Just some ways to produce XML from an Oracle DB using only SQL and PL/SQL. I'm sure this list is incomplete so I will expand it as I remember others. This is just what was coming to mind before writing this entry
  • SQL/XML (XMLElement, XMLForest, XMLAgg)
  • DBMS_XMLDOM
  • XQUERY
  • DBMS_XMLGEN
  • DBMS_XMLQuery
  • TRANSFORM/XMLTransform
  • CreateXML/XMLType

Basically this serves as a reminder of what to cover in the future.

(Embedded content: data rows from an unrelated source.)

Relaxed structures: ZrSi

One point defect at a time was put into ZrSi: Si vacancy; H interstitial. The perfect cell has 24 atoms. Its lattice was held, and the atoms relaxed.

A neutral Si vacancy in ZrSi (Cmcm), 24-atom cell, relaxed in PBEsol (GPAW):
{"group": "Imm2", "cell": {"a": 7.488, "b": 11.182, "c": 9.879}, "sites": [["Si", "2a", 0, 0, 0.2985], ["Si", "4c", 0.24, 0.5, 0.9457], ["Si", "4d", 0, 0.1696, 0.7971], ["Si", "4d", 0, 0.3326, 0.296], ["Si", "8e", 0.2491, 0.3341, 0.4542], ["Zr", "2a", 0, 0, 0.0223], ["Zr", "2b", 0, 0.5, 0.5188], ["Zr", "4c", 0.249, 0, 0.73], ["Zr", "4d", 0, 0.1652, 0.5203], ["Zr", "4d", 0, 0.3316, 0.0219], ["Zr", "8e", 0.2484, 0.1658, 0.2313]]}

A neutral H interstitial in ZrSi (Cmcm), 24-atom cell, relaxed in PBEsol (GPAW):
{"group": "Imm2", "cell": {"a": 7.488, "b": 11.182, "c": 9.879}, "sites": [["H", "2b", 0, 0.5, 0.1256], ["Si", "2a", 0, 0, 0.2933], ["Si", "2b", 0, 0.5, 0.7959], ["Si", "4c", 0.2464, 0, 0.4495], ["Si", "4d", 0, 0.1661, 0.7959], ["Si", "4d", 0, 0.33, 0.3004], ["Si", "8e", 0.2488, 0.1672, 0.9545], ["Zr", "2a", 0, 0, 0.0196], ["Zr", "2b", 0, 0.5, 0.5191], ["Zr", "4c", 0.248, 0.5, 0.2298], ["Zr", "4d", 0, 0.1664, 0.5205], ["Zr", "4d", 0, 0.3352, 0.0212], ["Zr", "8e", 0.2495, 0.3328, 0.7299]]}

Monday, September 13, 2010

XMLType/XMLTransform and parameters

While spending time in the OTN XML DB forums, I ran across yet another thread where I learned something new. The thread was Add Namespaces via XQuery to an XML Instance . Besides relearning I still have a lot to learn about XQuery, I learned that the XMLTransform SQL operator accepts a third parm. This makes sense given the two operations, the PL/SQL .transform and SQL XMLTransform, perform the same task. If you look at the 11.2 documentation for XMLTransformation, it still shows it accepts only two parms. The XMLType.Transform function shows a third parm, parammap, which is a VARCHAR2.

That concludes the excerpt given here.